The start of a new year is the perfect time for setting fine goals. You've made resolutions about your health, like stopping smoking or reducing your intake of trans-fats. But what will you do about your financial health? Here are a few ideas that could be to your advantage.
Draw up a budget and stick to it
When planning your financial future, you must know where your money is going and how much you have. It's still the best way of becoming "rich." Simple, but effective! Your income must cover or, better yet, exceed your spending and your savings, including your savings for a special project, your investments and your RRSPs. If this isn't your case, you must make some choices. The hardest part will be to stick to them.
Prepare a balance sheet
Do you know your net worth? To know where you are in terms of reaching your objectives, have a look at your financial situation at least once a year. You will thus be able to see the growth of your wealth or, if the opposite is true, at least you'll see what measures you'll have to take to correct the situation, like changing the composition of your investment portfolio.
Think of yourself
It's a great start to the year and it feels good!
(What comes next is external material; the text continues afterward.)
DFT results

tin monotelluride (space group P6₃mc) by LDA -> lowest zone-centre optic mode frequency (negative when imaginary) 21.13 cm^-1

Reserve a portion of your budget just for you. Set some money aside to buy yourself a little something special and pay for it in cash, thereby avoiding the “debt trap” because of the all-too-easy access to credit.
Contribute to your RRSP regularly
Are you the type of person who, on February 28, scrapes the bottom of the barrel to make an RRSP contribution for the previous year? Avoid this last-minute stress by making regular monthly contributions to your RRSP You'll see the financial benefits as your interest accumulates tax-free right from your first payment and you level the acquisition cost of your investments. And on top of this, you'll develop good savings habits.
Protect your loved ones
Are you over-insured, under-insured or badly insured? Reassess your life and health insurance portfolio. Don't hesitate to ask a specialist for help because much too often people take out insurance without taking their family and financial situation into consideration. For example, if you were to die suddenly or become disabled, would your family be able to maintain their lifestyle without having to worry? Also, build up an emergency fund to cover your current expenses for a period of six months. In this way, your financial security will not be threatened should you lose your job or should something unexpected happen.
Teach your children the value of money
Do you feel like you're always doling out money to your kids? For a cell phone, an MP3 player, designer clothes, etc. And these requests aren’t only made during the holiday season, but throughout the year, not to mention the fact that your children are target consumers with easy access to credit. Teach them the value of money. It's the best thing you can do for them (and for yourself too).
Lastly, look on the bright side. Enjoy the good times and stop worrying about the little things.